In collaboration with the Institute for Promotion of Contemporary Arts, the live stage performance is accompanied with live music from August 23 to 27. An Iranian cultural delegation is also attending to enhance the participation of Iran as the guest of honor at the major Asian event.
It goes without saying that the Iranian traditional performances such as Naqqali, which is a style of storytelling dedicated to Shahnameh epic stories of Ferdowsi, and a festival of Iranian films offer a good opportunity to introduce Iran’s art and culture. To this end, Iran’s Institute for Intellectual Development of Children and Young Adults is displaying a collection of 100 publications as well.
Honaronline has arranged a short interview with the performers and director of the ongoing program, Sara Abbaspour, Parisa Simin Mehr, and Bahareh Jahandoust, as well as fiddle player Firouzeh Raeis Dana.
Abbaspour: We had similar shows in Serbia and Germany last year. We were invited to perform at the Beijing Book Fair this year. The only difference is that this time narrator Bahareh Jahandoust and fiddle player Firouzeh Raeis Dana is also part of the team. This year, there is another change in our performances; we are using a popular Chinese story as well. There is a touch of comedy into it. The idea is to attract greater audiences – speaking in the English language of course.
Simin Mehr: It is very difficult, almost impossible to narrate Iranian ancient stories in the Chinese language. I have performed Naqqali in places like Germany, Serbia, Italy and Tajikistan. Reception was overwhelming everywhere. Each and every country has its own traditional way of narrating ancient stories. We use movements to tell a story, which is interesting to foreign audiences. What made the experience ever more entertaining was that women were behind the performances.
The whole idea is to show the influence of Iranian women in art. We want to promote Iranian art and culture in the world. Naqqali dramatic performance has long played an important role in Iranian society, from the courts to the villages. The performer - the Naqqal - recounts stories in verse or prose accompanied by gestures and movements, and sometimes instrumental music and painted scrolls. Both entertainers and bearers of Persian literature and culture, Naqqals need to be acquainted with local cultural expressions, languages and dialects, and traditional music. Naqqali requires considerable talent, a retentive memory and the ability to improvise with skill to captivate an audience. We have to promote this traditional art within the country but with a worldview.
Jahandoust: I have performed shows in Russia, India, Hungary, Turkey and Italy. In this show, I tell stories in English language.
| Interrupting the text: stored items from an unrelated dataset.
1. orthorhombic ScPd2Si(111) surface [Pnma]: ML-r2SCAN meta-GGA vacuum work function 4.1 eV
2. rhombohedral Mg2Al2Si2O8Te(10-10) surface [R-3]: ML-r2SCAN meta-GGA ionisation energy 5.7 eV
3. triclinic Ag10Si4O13 [P-1], Al dopant on a Si site: ML-HSE06 hybrid DFT (remark: further charges may be stable) (0/-1) acceptor level above the valence band 0.5 eV
4. cubic CaO [Fm-3m], Li at an interstitial site: an ML model of the study of a defect (r2SCAN, against HSE06's band edges, with one trapped carrier's self-interaction removed) (remark: further charges may be stable) defect formation energy at mid-gap under the most favorable growth conditions 0.6 eV
5. Dy8Sb3As3Se2 [Amm2], neutral Dy vacancy, Dy-rich: ML-r2SCAN meta-GGA defect formation enthalpy ΔH_f 2.3 eV
6. Mg4IrScGe2 [P-6m2]: ML-r2SCAN meta-GGA estimated band gap E_g 0.0 eV
7. orthorhombic CsCu5S3: ML-HSE06 hybrid DFT estimated band gap E_g 1.1 eV
8. a-Bi–Ca–O (33.7 at.% Bi, 7.9 at.% Ca and 58.4 at.% O): ML-r2SCAN+rVV10 (remark: a learned potential made the glass) Young's modulus of elasticity 41 GPa
9. tetragonal Au2S [P43212], missing S atom: ML-HSE06 hybrid DFT (remark: further charges may be stable) (0/-1) acceptor level above the valence band 1.5 eV
10. orthorhombic CaRh2Ge2 [Pmm2]: ML-r2SCAN meta-GGA intraband plasma frequency 3.9 eV
11. orthorhombic CaY2O4 [Pnma], Ca–Y antisite pair, charge: 0: ML-r2SCAN meta-GGA defect formation energy E_form of a closely spaced antisite pair 0.8 eV
12. P21/c Ca3WO6(10-1) on P21/m Zn3Mo2O9(001): ML-r2SCAN+rVV10 (remark: this method failed a lab check) work of separation 1.4 J/m²
13. hexagonal Ac5Pb3Al(10-10) surface [P63/mcm]: ML-r2SCAN meta-GGA E_surf 0.7 J/m²
14. GaAs0.375Sb0.625/Al0.3125Ga0.6875Sb on GaSb(001): ML-HSE06+SOC (remark: this method failed a lab check) valence-band offset (GaAs0.375Sb0.625 minus Al0.3125Ga0.6875Sb) 0.1 eV
15. Zr [P63/mmc], dilute O solute: ML-r2SCAN meta-GGA solution enthalpy referenced to the pure solute element -3.6 eV
16. monoclinic Mg2Ge3O8(100) surface [C2/m], from the bulk band edges: ML-r2SCAN meta-GGA ionisation energy 5.6 eV
17. a-Al–Mg–Si–P–O (32.52 at.% Al, 6.1 at.% Mg, 1.22 at.% Si, 0.81 at.% P and 59.35 at.% O): ML-r2SCAN with HSE06's shift (remark: a learned potential made the glass; this method failed a lab check) estimated optical gap E_opt from Tauc extrapolation 5.4 eV
18. tetragonal Ba3NdRu2O9 [I4/mcm]: ML-r2SCAN meta-GGA bulk modulus K 135 GPa
19. orthorhombic CuV2S5 [Pca21]: ML-r2SCAN+rVV10 formation energy from the elements -0.8 eV atom⁻¹
20. interface between a-Al0.7Zr0.3O1.2N0.3 and GaN: ML-r2SCAN with hybrid band edges (remark: a learned potential made the glass; this method failed a lab check) conduction-edge offset (Al0.7Zr0.3O1.2N0.3 relative to GaN) 1.7 eV
21. monoclinic ordered YAgTe1.2Se0.8(20-1) surface [Cm]: ML-r2SCAN meta-GGA E_surf 0.4 J/m²
22. rhombohedral TiWC(0001) surface [R-3m]: ML-r2SCAN meta-GGA E_surf 2.8 J/m²
23. Ti (0001)/Mg3P2 (110) stack: ML-r2SCAN+rVV10 with HSE06 band edges (remark: this method failed a lab check) Φ_Bn 0.2 eV
24. orthorhombic Rb2MgSb2Te5 [Pnnm]: ML-HSEsol estimated band gap E_g 1.2 eV
25. Ca3V2O8 [R-3m], neutral O vacancy, O-rich: ML-r2SCAN+U defect formation enthalpy ΔH_f 5.2 eV
26. monoclinic Co2HfSnO6 [Pc]: ML-r2SCAN+U formation energy from the elements -2.2 eV atom⁻¹
27. AuSnSe3 [P-1]: ML-r2SCAN+rVV10 formation energy from the elements -0.2 eV atom⁻¹
28. Dy2Zn(SO4)2(WO3)2 [Cc]: ML-r2SCAN meta-GGA (remark: without LO-TO splitting) maximum zone-center phonon frequency (no LO-TO splitting) 1123 cm⁻¹
29. triclinic C10H13ClO5 [P-1]: ML-r2SCAN+rVV10 CBM effective mass 8 m_e
30. monoclinic KNa3Mg3NiF12(001) surface [Pm], from the bulk band edges: ML-HSE06 hybrid DFT ionisation energy 7.5 eV
31. orthorhombic CaHo2S4 [Pnma], As dopant on a S site, growth conditions giving the lowest defect formation energy: ML-r2SCAN with HSE06 band edges (remark: further charges may be stable) formation energy with the Fermi level at midgap 1.3 eV
32. a-La–Al–Si–O (33.3 at.% La, 4.8 at.% Al, 1.6 at.% Si and 60.3 at.% O): an ML model of a learned potential ρ 5.6 g cm⁻³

junction between BiInO3 and SrSn0.5Hf0.5O3, pseudomorphic on LaScO3(001) by an ML model of a dielectric-dependent hybrid with spin–orbit coupling (remark: this method failed a lab check) -> ΔEc (second layer relative to the first layer) 1.95 eV
junction between PbHfO3 and NaNb0.75Ta0.25O3, pseudomorphic on LaScO3(001) by an ML model of a dielectric-dependent hybrid with spin–orbit coupling (remark: this method failed a lab check) -> ΔEc (second layer relative to the first layer) -0.87 eV
junction between SrSn0.5Hf0.5O3 and Bi0.5Y0.5ScO3, pseudomorphic on CaZr0.5Ge0.5O3(001) by an ML model of a dielectric-dependent hybrid with spin–orbit coupling (remark: this method failed a lab check) -> ΔEc (second layer relative to the first layer) -1.08 eV
junction between LaScO3 and KTaO3, pseudomorphic on SrTiO3(001) by an ML model of a dielectric-dependent hybrid with spin–orbit coupling (remark: this method failed a lab check) -> ΔEc (second layer relative to the first layer) -2.68 eV
junction between β-Al1.25In0.5Ga0.25O3 and β-Al0.5In0.25Ga1.25O3, pseudomorphic on β-Ga2O3(001) by an ML model of a dielectric-dependent hybrid with spin–orbit coupling (remark: this method failed a lab check) -> ΔEc (second layer relative to the first layer) -0.24 eV
junction between Ca0.5Sr0.5TiO3 and KTaO3, pseudomorphic on PbZrO3(001) by an ML model of a dielectric-dependent hybrid with spin–orbit coupling (remark: this method failed a lab check) -> ΔEc (second layer relative to the first layer) -0.04 eV
junction between Pb0.5Ca0.5HfO3 and PbSnO3, pseudomorphic on BaSnO3(001) by an ML model of a dielectric-dependent hybrid with spin–orbit coupling (remark: this method failed a lab check) -> ΔEc (second layer relative to the first layer) -1.92 eV
junction between Pb0.5Ca0.5TiO3 and YInO3, pseudomorphic on SrTiO3(001) by an ML model of a dielectric-dependent hybrid with spin–orbit coupling (remark: this method failed a lab check) -> ΔEc (second layer relative to the first layer) 1.51 eV
junction between KNb0.75Ta0.25O3 and AgTaO3, pseudomorphic on SrTiO3(001) by an ML model of a dielectric-dependent hybrid with spin–orbit coupling (remark: this method failed a lab check) -> ΔEc (second layer relative to the first layer) 0.80 eV
junction between SrSnO3 and Pb0.5Ba0.5TiO3, pseudomorphic on Ba0.5Ca0.5ZrO3(001) by an ML model of a dielectric-dependent hybrid with spin–orbit coupling (remark: this method failed a lab check) -> ΔEc (second layer relative to the first layer) -0.16 eV
junction between Ag0.5K0.5SbO3 and CaSn0.75Hf0.25O3, pseudomorphic on AgSbO3(001) by an ML model of a dielectric-dependent hybrid with spin–orbit coupling (remark: this method failed a lab check) -> ΔEc (second layer relative to the first layer) 3.57 eV
junction between KNb0.5Ta0.5O3 and LaY0.5Al0.5O3, pseudomorphic on LaScO3(001) by an ML model of a dielectric-dependent hybrid with spin–orbit coupling (remark: this method failed a lab check) -> ΔEc (second layer relative to the first layer) 3.31 eV
junction between Ag0.5K0.5SbO3 and SrTiO3, pseudomorphic on LSAT(001) by an ML model of a dielectric-dependent hybrid with spin–orbit coupling (remark: this method failed a lab check) -> ΔEc (second layer relative to the first layer) 2.08 eV
junction between Na0.5K0.5TaO3 and CaTiO3, pseudomorphic on KTaO3(001) by an ML model of a dielectric-dependent hybrid with spin–orbit coupling (remark: this method failed a lab check) -> ΔEc (second layer relative to the first layer) 0.04 eV
junction between CaZrO3 and Pb0.5Ca0.5SnO3, pseudomorphic on PbTiO3(001) by an ML model of a dielectric-dependent hybrid with spin–orbit coupling (remark: this method failed a lab check) -> ΔEc (second layer relative to the first layer) -1.56 eV
junction between β-Al0.25In0.25Ga1.5O3 and β-AlGaO3, pseudomorphic on β-AlGaO3(001) by an ML model of a dielectric-dependent hybrid with spin–orbit coupling (remark: this method failed a lab check) -> ΔEc (second layer relative to the first layer) 1.04 eV
junction between PbTiO3 and KNbO3, pseudomorphic on LSAT(001) by an ML model of a dielectric-dependent hybrid with spin–orbit coupling (remark: this method failed a lab check) -> ΔEc (second layer relative to the first layer) -0.59 eV
junction between CaTiO3 and Sr0.5Ba0.5ZrO3, pseudomorphic on CaZr0.5Ti0.5O3(001) by an ML model of a dielectric-dependent hybrid with spin–orbit coupling (remark: this method failed a lab check) -> ΔEc (second layer relative to the first layer) 1.22 eV
Sr0.5Pb0.5TiO3/Sr0.5Ca0.5Hf0.25Sn0.75O3 on BiIn0.75Lu0.25O3(001) by an ML model of a dielectric-dependent hybrid with spin–orbit coupling (remark: this method failed a lab check) -> ΔEc (second layer relative to the first layer) 0.97 eV
LaScO3/K0.5Ag0.5Ta0.5Sb0.5O3 on BiAl0.75Sc0.25O3(001) by an ML model of a dielectric-dependent hybrid with spin–orbit coupling (remark: this method failed a lab check) -> ΔEc (second layer relative to the first layer) -1.56 eV
CaGeO3/KTaO3 on SrHfO3(001) by an ML model of a dielectric-dependent hybrid with spin–orbit coupling (remark: this method failed a lab check) -> ΔEc (second layer relative to the first layer) 0.55 eV
junction between PbSnO3 and BaGeO3, pseudomorphic on KSbO3(001) by an ML model of a dielectric-dependent hybrid with spin–orbit coupling (remark: this method failed a lab check) -> ΔEc (second layer relative to the first layer) -1.88 eV
junction between β-Al1.25In0.5Ga0.25O3 and β-Ga2O3, pseudomorphic on β-Al1.5Y0.5O3(−201) by an ML model of a dielectric-dependent hybrid with spin–orbit coupling (remark: this method failed a lab check) -> ΔEc (second layer relative to the first layer) -0.54 eV
junction between β-Ga1.25Al0.75O3 and β-In0.5Al0.5GaO3, pseudomorphic on β-Al0.5Ga1.5O3(010) by an ML model of a dielectric-dependent hybrid with spin–orbit coupling (remark: this method failed a lab check) -> ΔEc (second layer relative to the first layer) -0.97 eV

We are doing well in both Iran and abroad in our curtain readings and puppet shows. We never thought Naqqali could be so interesting to so many people and nationalities. Many expatriates love to watch our shows on the stage. Iranian children find it very interesting to listen to the epic stories of Shahnameh in the form of Naqqali.
Raeis Dana: Our puppet show is not a comedy. It’s the story of Rostam and Sohrab. I play fiddle as the main musical instrument in the puppet show. We also use melodies to sing songs as a choir. In some scenes I play fiddle to accompany the story narrators.